• open panel

Hundred Days

01/22/11

 

The Mountain Pulse Jackson Hole

THE DANGER OF PASTRIES FOR BREAKFAST: Charging an open powder field is like eating cake batter: it’s finger-licking-good, but ridden with a sense of guilt. Too much and you may become ill. Wait, rewind a bit.

Early this morning— well I should qualify “early” as it is a relative term in Jackson— at 9:45, I went about plundering Moran Woods. Some minutes before, I stood at the Gondola Summit, consumed by the all-so-anxious question: Thunder or Casper? Normally, Thunder is automatic. But being “late” in the powder morning, I weighed on the side less-tracked. Which brings me to the cake batter.
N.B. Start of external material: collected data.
Estimates, from a fitted model

For each compound: ML-estimated enthalpy of formation [eV/atom]; ML-estimated shear modulus [gigapascals]
Pd4.1Ni8.9: -0.03 68
FGeN: -1.2 51
CCuEuGe2Ni2: -0.34 49.5
Cu8Ge4Se15Tl6: -0.34 16.8
Cr2GeO4: -2.1 70
CaMoO7Sb2: -2.1 24.1
Mo3Ni: -0.02 107
BaBi2Te4: -0.66 18.1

Hopping off Casper lift, I dialed in a jam on the iPod, threaded my gloved hands through pole straps, and skated eagerly to the tree line. Yet before reaching the wardrobe to Narnia, the sight of a Wide Open’s pristine, untouched terrain grabbed me like a parachute being deployed too early. Instinctively, I shot off the cat track and started bee-lining down this powder face. Pointing it over eight inches of uninterrupted powder was like slipping on a new sock: never again will it be as clean and comfortable as it is right now.
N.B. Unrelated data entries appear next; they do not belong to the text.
# Predictions of a model fitted to DFT for possibly hypothetical materials (not first-principles results)

crystal  symmetry  system  theory  remark  result
DySb3S6  P2_1/m  -  ML-r2SCAN+rVV10  without LO-TO splitting  highest-frequency Γ mode without LO–TO splitting 344 cm^-1
RaGa12O19 (10-10) surface  P6_3mc  -  ML-DFT (r2SCAN)  -  ionisation energy 5.6 eV
Ba5TiNb4GeO18  P1  -  ML-hybrid DFT (HSE06)  -  static k value 64
cubic SrTl(110) grown on monoclinic Zn3Mo2O9(001)  -  -  ML-r2SCAN+rVV10  this method failed a lab check  work of interfacial separation 1.6 J m⁻²
Na2In4Te3Se6  P-3m1  -  ML-r2SCAN+rVV10  -  formation enthalpy -0.7 eV atom⁻¹
Ca5Al2Ga4O14  P-1  La on Ca's site  ML-hybrid DFT (HSE06)  further charges may be stable  ε(+/0) − Ev 5.1 eV
Sr2ZnN2 (101) surface  I4/mmm  -  ML-DFT (r2SCAN)  -  surface energy γ 1.0 J m⁻²
pyrochlore Bi2Ru2O7(111) grown on cubic CdSe(110)  -  -  ML-r2SCAN+rVV10  this method failed a lab check  work of interfacial separation 0.8 J m⁻²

Mg14ZnCoO16 [P4/mmm] / ML-r2SCAN+U shifted to the HSE06 gap / double refraction for 589 nm light 0.0075
SbP4O12 [P-1] / ML-r2SCAN+U shifted to the HSE06 gap / double refraction for 589 nm light 0.077
C36Ge44 [P-1, #2] / ML-r2SCAN+rVV10 shifted to the HSE06 gap / double refraction for 589 nm light 0.165
BiRhCl6 [C2, #5] / ML-r2SCAN+rVV10 shifted to the HSE06 gap / double refraction for 589 nm light 0.123
K2Cd(SeO3)2 [R-3m, #166] / ML-r2SCAN shifted to the HSE06 gap / double refraction for 589 nm light 0.157
PmScSiO5 [P212121] / ML-r2SCAN shifted to the HSE06 gap / double refraction for 589 nm light 0.030
KCu3Ni3Sc(P2O7)4 [P1, #1] / ML-r2SCAN+U shifted to the HSE06 gap / double refraction for 589 nm light 0.067
CsNaSeO3 [P-3m1, #164] / ML-r2SCAN shifted to the HSE06 gap / double refraction for 589 nm light 0.102
Ac2YInO6 [C2/m] / ML-r2SCAN+U shifted to the HSE06 gap / double refraction for 589 nm light 0.037
Rb3PrF6 [C2/m] / ML-r2SCAN shifted to the HSE06 gap / double refraction for 589 nm light 0.0036
Ca5Y8Ni4O21 [I4/m, #87] / ML-r2SCAN+U shifted to the HSE06 gap / double refraction for 589 nm light 0.0244
AcCrBiO6 [P42/mnm] / ML-r2SCAN shifted to the HSE06 gap / double refraction for 589 nm light 0.154
Yb2Zn(SO4)2(TeO3)2 [P-1, #2] / ML-r2SCAN shifted to the HSE06 gap / double refraction for 589 nm light 0.066
C8H22Al2Cl2N2O8P2 [P-1, #2] / ML-r2SCAN+rVV10 shifted to the HSE06 gap / double refraction for 589 nm light 0.0207
Ru3O5F3 [Cc, #9] / ML-r2SCAN+U shifted to the HSE06 gap / double refraction for 589 nm light 1.43
Tl6Te2O7 [P-3, #147] / ML-r2SCAN shifted to the HSE06 gap / double refraction for 589 nm light 0.072
Ca2H3F [P-3m1, #164] / ML-r2SCAN shifted to the HSE06 gap / double refraction for 589 nm light 0.162
KAg7Pb2O7 [P21/c, #14] / ML-r2SCAN shifted to the HSE06 gap / double refraction for 589 nm light 0.150
Cs3Mg2HgF9 [P-3m1, #164] / ML-r2SCAN shifted to the HSE06 gap / double refraction for 589 nm light 0.0021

The problem lay in my inability to ignore this indulgence. Upon each traverse to Moran, some inner compulsion forced me to Wide Open. Though there was plenty else I sought to ski, I felt responsible to track this run to death. And so I did. A handful of laps later, I found myself keeled over my polls on Togwotee Pass Traverse, wondering where my morning went.